Wet Paint owner stocks her neighborhood with creative supplies

Kelly Westhoff


When Beth Bergman decided it was time to get a real job, she bought Wet Paint, an art supply store. She hadn't planned to buy the business; she hadn't even planned to work in retail.

Bergman had earned her bachelor's degree in studio arts and considered herself a painter. But she didn't know art could become a career. "I went to college before there were women in positions that equaled their education," she said. "By the time I graduated, there was a recession and you were just glad if all the people you knew weren't in Vietnam."

She accepted a job with Economics Laboratories in St. Paul; today that company is Ecolab. For eight years, she worked with the accounting department and sales for corporate accounts, but personal unrest was brewing. "I never intended to have a life in business," she said. "I saved myself a small bundle and left."

For two years she painted, volunteered and took odd jobs. Then, at about the same time that Bergman had decided she should go back to the working world, a friend from college urged her to take a part-time job in his art supply store.

"Retail wasn't what I'd had in mind," Bergman recalled. "Someone trained me in for half an hour and left. I'd never worked at a cash register before but it turned out to be kinda fun. Low and behold, I ended up buying the place. And here I am, 20 years later."

Since purchasing the store in 1983, Bergman has cemented Wet Paint's presence on Grand Avenue in St. Paul. The store has moved four times, and each time it has expanded. The original Wet Paint occupied 450 square feet and had one employee. The current store occupies 3,400 square feet, employs 15 and offers a dental plan.

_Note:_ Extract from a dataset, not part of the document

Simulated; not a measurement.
{"formula": "Sr2Ag2USe5", "space_group": "C2/m", "property": "band gap", "method": {"name": "HSE06, without phonons or spin–orbit coupling", "program": "dft", "known_error": "We have no test on such magnets, and in our tests on four magnetic dioxides of actinides HSE06 missed the measured gap by 0.3 eV on average."}, "notes": ["Whether the gap is direct is judged in the zone of the magnetic cell, which is twice as large as the crystal's primitive cell and folds its bands.", "HSE06 with spin–orbit coupling isn't set up here for magnets.", "Spin–orbit coupling, which is left out, splits a partly filled f shell, and may change this gap markedly.", "The remaining notes are on the crystal's structure and ground state.", "A partly filled 5f shell has several states in r²SCAN, and a calculation can end in one that is up to 0.1 eV per atom above the lowest, with another gap and another ranking of the magnetic orders.", "The ground state's moments on uranium are the spins alone, without the orbital moments that spin–orbit coupling brings. The real moments on uranium, and their order, may be quite different, or they may vanish.", "r²SCAN puts the filled 5f levels of uranium too high and the empty ones too low, so the real gap may be much wider than r²SCAN's.", "r²SCAN+rVV10 can choose the wrong magnetic order, or give one to a crystal that really has none."], "caution": "The crystal's structure or ground state is in some doubt; see the notes after the results.", "structure": {"cell": {"a": 14.037, "b": 4.216, "c": 10.279, "beta": 120.4}, "sites": [["Ag", "4i", 0.4145, 0, 0.6752], ["Sr", "4i", 0.1602, 0, 0.7281], ["U", "2a", 0, 0, 0], ["Se", "2d", 0, 0.5, 0.5], ["Se", "4i", 0.1826, 0, 0.2927], ["Se", "4i", 0.3851, 0, 0.062]], "relaxed_in": "r²SCAN+rVV10", "starting_structure": "a calculated one, made by putting other elements into a structure from the Materials Project or the Crystallography Open Database and relaxing it with the learned potential PET-OMat"}, "values": {"band_gap_eV": 1.82, "gap_type": "indirect", "least_direct_gap_eV": 2.01, "band_gap_with_spin_orbit_eV": null}, "ground_state": {"method": "r²SCAN+rVV10", "program": "dft", "energy_above_hull_meV_per_atom": 8, "band_gap_eV": 0.56, "band_gap_with_spin_orbit_eV": 0.4, "magnetic_order": "antiferromagnetic", "kind_of_order_is_decided_in_this_method": false}, "notes_on_the_results": {"notes": ["The remaining notes are on the crystal's structure and ground state.", "The magnetic order is undecided, since the lowest states are too close to rank with confidence.", "The gap depends on the order: in r²SCAN+rVV10 and on the same k-points, another state, with a net moment of 2.0 μB per formula unit, has a gap that is 0.06 eV narrower.", "The ground state's band edges weren't searched for again with spin–orbit coupling, so its gap with that may be too wide."]}, "run_times": {"this_property": ["HSE06 single point with band energies, 2 runs (20 atoms, 15 k-points, bands at 7 k-points, spin-polarised): 15 to 60 min each on 16 vCPUs (AMD EPYC).", "PBEsol+U single point, 2 runs (20 atoms, 12 k-points, spin-polarised): 69 s to 9.9 min each on 4 vCPUs (Intel Xeon).", "PBEsol+U search for the lowest filling of the orbitals (20 atoms, 12 k-points, spin-polarised, light settings): 4.3 min on 16 vCPUs (AMD EPYC).", "Together these used 22 vCPU-hours."]}}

With 20 years in the art supply business, does Bergman finally feel that she is using her college degree? "Yes. But I use my Latin from high school, too. I even use algebra. Education," she stressed, "is there to round you as a person, and life does that for you too."

Life as a small business owner has taught Bergman to never sit still. "That's the nature of retail, it's the nature of business, really, it's the nature of our culture," she explained. "You have to look over your shoulder because change is coming. If you're asleep at the wheel, you're gonna wake up stunned."

That willingness to change has meant stocking items she isn't always happy about. "There are consumer demands for items at certain price points and so we have to sell those things," she explained. "I try to offset mass consumer demand with unique items. Like things that only 12 people in the state would buy."

Bergman's formula seems successful, but she isn't ready to mass market her store and open branches in other locations. "I like it here at the quiet end of Grand. I like our relationship with the neighborhood and with Macalester. We function here in our community," she said.

"I'm an urban person," she continued. "A tremendous amount of my personal identity is in this business. And I don't feel like I have to sell every art supply to every person in Minnesota. I like the feel inside this store. It's personal. We know our customers, greet them and help them find things."

Helping the customer, Bergman said, is more than just a retail necessity. "If we don't help the customer, not only do we lose a customer, we lose that person from making art," she said.

And a life without art, ironically, is something Bergman is all too familiar with. For much of the past 20 years, she channeled so much energy into Wet Paint that her own art‹painting‹fell by the wayside. But last year a friend organized an art show of work by Wet Paint employees. Bergman had nothing new to contribute and realized she needed to get back to her own art. So she picked up a brush.

Now that she has made time for art again Bergman wonders how she ever did without it. Painting, she said, "is a chance to think about things I don't express in everyday life. It is meditative."